Instead, Congress should open the postal marketplace to competition and innovation. The idea only seems radical in the U.S. In recent years Australia, Finland, Germany, Great Britain, Indonesia, Israel, the Netherlands, New Zealand, Russia, Spain, and Sweden all liberalized their postal regimes. Some have dropped the government monopoly, allowed competition, privatized government operations, or adopted more limited steps. Indeed, the European Union has forced its members to open their markets.
The Organization for Economic Co-operation and Development concluded that such reforms had yielded “quality of service improvements, increases in profitability, increases in employment and real reductions in prices.” In yet another area the supposedly laissez-faire U.S. lags behind “socialist” Europe in market innovation.

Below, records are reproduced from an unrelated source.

First-principles data

Formula & Space group & Functional & Result \\
\hline
calcium gold zinc silicide CaAuZn$_{2}$Si & I4mm & r²SCAN & interband ε2 (3 eV) 17; interband ε2 (5 eV) 6.3 \\
Ba$_{3}$Ag$_{4}$Sn$_{4}$ intermetallic & Immm & r²SCAN & interband ε2 (3 eV) 9.1; interband ε2 (5 eV) 5.9 \\
Y$_{3}$ZrPt$_{12}$ intermetallic & P4/mmm & r²SCAN & interband ε2 (0.5 eV) 18; interband ε2 (0.75 eV) 16; interband ε2 (1 eV) 11; interband ε2 (1.25 eV) 20; interband ε2 (1.5 eV) 17; interband ε2 (2 eV) 31 \\
CaCuIn$_{5}$ intermetallic & P4/mmm & r²SCAN & interband ε2 (3 eV) 9.5; interband ε2 (5 eV) 3.9 \\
Computed values

Ba4Hf3TiO12 (Amm2)
functional: DFT (PBEsol)
unit-cell parameter a: 16.35 angstrom
cell parameter along the b axis: 5.849 angstrom
unit cell dimension c: 5.867 angstrom

MoMn2Ga (Fm-3m), (110) surface, 4.1 Å film
functional: r2SCAN+SOC
remark: doubtful
net spin moment: 1.47 μB/atom

FeNi5 (P4/mmm), (110) surface, 6.9 Å film
functional: DFT (PBEsol)
workfunction: 4.89 eV

AgRh3Ni3Pt2 (Cm)
functional: DFT-LDA
net spin moment: 0.38 μB/atom

trigonal SnNb₂MoS₈ (P3m1), neutral Va_S (site 7 of 8), 36-atom host supercell
functional: rMS-RPBEl
remark: doubtful: the cells may be in different spin or electronic states, so their differences needn't come from the stated change
density of electronic states g(E) within roughly 0.4 eV on either side of the Fermi level: 0.489 states/eV per atom
degree of spin polarisation around E_F: 5.59 %
M_tot per cell: 1.929 μB
maximum local spin moment: 0.517 μB

hexagonal Ta₂Nb₄CN₅ (P6̄m2), O_N (site 1 of 3), substituted fraction x = 1/20
functional: MACE-MPA-0 (machine-learned potential)
substitutional energy: -0.61 eV

tetragonal NbV₄Fe₅(110) surface (P4/mmm), 7.9 Å thick film
functional: DFT (PBEsol)
workfunction: 4.61 eV

CoPt₃, thin (111)-oriented layer, ≈11 Å thick, Co → Ti substitution at the outermost Co sites
functional: DFT-LDA
workfunction: 5.42 eV

monoclinic Sc₆GeTe₃S₂ (C2)
functional: HSE06 hybrid DFT
theoretical band gap: 0.00 eV

RuIr₈, thin (110)-oriented layer, parent-cubic {100} orientation, with a thickness of about 12 Å
functional: r2SCAN meta-GGA
workfunction: 5.57 eV

ErPd2Sn (Fm-3m)
functional: r2SCAN meta-GGA
net spin moment: 0.74 μB/atom

tetragonal Cr₂B(101) surface, 6.5 Å thick film
functional: MVS
theoretical band gap: 0.00 eV
measured: bulk Cr2B (tetragonal, I4/mcm): band gap 0 eV (metallic, no gap)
Calculated properties

MgTi2(PO4)3 in R-3c by r2SCAN+U -> site-projected magnetic moment of Ti 0.37 Bohr magnetons
Ga2Co3Sr in P6/mmm by r2SCAN meta-GGA -> site-projected magnetic moment of Sr -0.12 Bohr magnetons, site-projected magnetic moment of Co 1.45 Bohr magnetons, site-projected magnetic moment of Ga -0.05 Bohr magnetons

formula	space group	system	theory	remark	result
gaseous WOCl3(NHMe2)	-	name: trichloro(dimethylamine)oxotungsten	ωB97M-V//ωB97X-D3(BJ)	not checked against measurements	adiabatic ionization energy 7.78 eV
amorphous HfO2 with 6.7×10¹⁴ OH/cm²	-	reaction O-[C5H13O2Si]* + MoO2Cl2 → O-MoOCl2(O[C5H13O2Si])* at a full inhibitor layer of trimethoxy(propyl)silane (bound by Si(nPr)(OMe)3 + H* → SiC5H13O2* + CH4O; 2.5 per nm²), 10 Pa gas pressure, 1.19 nm² cell	transition-state theory on rev-vdW-DF2//r2SCAN+rVV10	not checked against measurements; an unconfirmed saddle; one patch of a glass that a learned potential made; the product can fall back, so it assumes a further step that takes 1 s; with estimated vibrations	log10 of the net rate per site in s⁻¹, ignoring competing reactions (250 °C) -13.4; log10 of the net rate per site in s⁻¹, ignoring competing reactions (400 °C) -13.5; log10 of the net rate per site in s⁻¹, ignoring competing reactions (550 °C) -13.5
the gas-phase ion-pair formation e⁻ + TaI → Ta⁺ + I⁻ + e⁻	-	-	ωB97M-V//ωB97X-D3(BJ)	not checked against measurements; a ground state's spin is unsure; an atom's spin-orbit lowering may be too small	thermochemical threshold energy at 0 K 6.96 eV
InGaZnO4 (R3m) containing 1.4×10²¹ cm⁻³ of Hf_Zn defects (11.1% of Zn sites)	-	host crystal with unmixed Ga and Zn layers at its undoped r2SCAN lattice constants, regularly spaced neutral dopants, without spin-orbit effects	r2SCAN meta-GGA	not checked against measurements	Fermi level above the conduction band edge (undoped host with as many electrons in rigid bands) 1.875 eV; density of states at the Fermi level (undoped host with as many electrons in rigid bands) 3.1e+21 per eV per cm³
GaN	-	complex of the N self-interstitial and the N self-interstitial, most favourable atomic arrangement for each defect charge	HSE06 hybrid DFT	not checked against measurements	change in formation energy at a hydrostatic volume change of -1.5% (charge +2, Fermi level at the valence band top) 392 meV; change in formation energy at a hydrostatic volume change of +1.5% (charge +2, Fermi level at the valence band top) -380 meV; change in formation energy at -2% biaxial strain in the (001) plane (charge +2, Fermi level at the valence band top) 1301 meV; change in formation energy at +2% biaxial strain in the (001) plane (charge +2, Fermi level at the valence band top) -953 meV; change in formation energy at -1% strain under uniaxial stress along [100] in the most favourable orientation (charge +2, Fermi level at the valence band top) 155 meV; change in formation energy at +1% strain under uniaxial stress along [100] in the most favourable orientation (charge +2, Fermi level at the valence band top) -208 meV
sulfur–indium neutral-atom pair in isolation	-	pair energy minus the sum of the isolated-atom energies, lowest state found	scalar-relativistic r2SCAN	not checked against measurements	interaction energy (1.3 Å apart) 32.43 eV; interaction energy (1.4 Å apart) 20.41 eV; interaction energy (1.5 Å apart) 12.09 eV; interaction energy (1.6 Å apart) 6.355 eV; interaction energy (1.8 Å apart) -0.076 eV; interaction energy (2 Å apart) -2.652 eV
MoNCl4* dissociation to MoNCl3* and Cl* on the Mo/N termination of β-Mo2N(001)	-	-	rev-vdW-DF2	this method puts whole depositions too far uphill	reaction energy (each species adsorbed separately) -1.13 eV
the aqueous cleavage of the Ge-O bond of Ge(OH)3-OSi(OH)3 (a cluster model of SiGe's oxide) by HF2⁻	-	3 further explicit waters, etchant at 1 mol/L, associative path	r2SCAN-D4/SMD//B3LYP-D4	this method missed its lab check	Gibbs energy of the reactant complex relative to the separated reactants (25 °C) -16.5 kJ/mol; Gibbs energy of the first transition state relative to the separated reactants (Ge-F forms, 25 °C) 4.1 kJ/mol; Gibbs energy of the intermediate relative to the separated reactants (adduct, 25 °C) -14.3 kJ/mol; Gibbs energy of the second transition state relative to the separated reactants (Ge-O breaks and H transfer, 25 °C) 3.3 kJ/mol; Gibbs energy of the product complex relative to the separated reactants (25 °C) -32.3 kJ/mol
4H-SiC	No. 186	complex of the O interstitial and the O interstitial, 4H polytype, charge -1, spin 1/2, about C1 symmetry, nucleus: C with 4 Si at 1.86 to 1.90 Å, 2.92 Å from the atom with the most spin	HSE06 hybrid DFT	this charge is never the stable one	principal ¹³C hyperfine value (smallest in size) 6.42 MHz; principal ¹³C hyperfine value (middle in size) 6.52 MHz; principal ¹³C hyperfine value (largest in size) 16.5 MHz; core-polarization part of the isotropic ¹³C hyperfine coupling -3.23 MHz
fluorinated β-Ga2O3(010), with 11.6 F per nm²	-	ligand transfer F* + Al(CH3)3 → CH3* + AlF(CH3)2, which hands CH3 to a top Ga atom (originally bonded to 3 F and 2 O), 1.37 nm² cell	r2SCAN+rVV10	this method missed its lab check on barriers; the saddle may be that of another motion; the surface is metastable, as it has a lower form	transition-state energy (relative to the separated reactants) -2.18 eV; reverse barrier (from the adsorbed products) 0.75 eV; overall barrier (largest rise from any state to a later one, desorption included) 1.81 eV
gas-phase dissociative electron attachment e⁻ + Hf(tBu)Cl3 → Hf(tBu)Cl2 + Cl⁻	-	-	PBE0-D3(BJ)//ωB97X-D3(BJ)	not checked against measurements	thermochemical threshold energy at 0 K 1.82 eV
amorphous SiO2 with 4.1 OH per nm²	-	tricarbonyl(trimethylenemethane)ruthenium adsorbed on a full inhibitor layer of tris(dimethylamino)(methyl)silane (bound by SiMe(NMe2)3 + H* → SiC5H15N2* + C2H7N; 1.4 per nm²), 1.45 nm² cell	transition-state theory on optB88-vdW//r2SCAN+rVV10	not checked against measurements; one patch of a glass that a learned potential made; the slab has a lower form; with estimated vibrations	Arrhenius activation energy of molecular desorption (250 °C) 0.73 eV; log10 of the rate constant of molecular desorption in s⁻¹ (150 °C) 8.8; log10 of the rate constant of molecular desorption in s⁻¹ (250 °C) 10.5; log10 of the rate constant of molecular desorption in s⁻¹ (350 °C) 11.6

Undoubtedly the Obama administration will support the option which preserves the largest role for government at the greatest cost. Yet even President Barack Obama knows better. He once acknowledged that “UPS and FedEx FDX +0.27% are doing just fine.” In contrast, he observed, “it’s the post office that’s always having problems.” Indeed.
Three years ago Postmaster General John Potter defiantly insisted: “We intend to be around for decades and centuries to come.” But monopoly won’t be enough to save USPS. The Postal Service is locked in a death spiral of more losses, poorer service, fewer customers, more losses. The system needs money, lots of it. However, Uncle Sam has none to give. The only answer is to turn mail delivery over to market competition.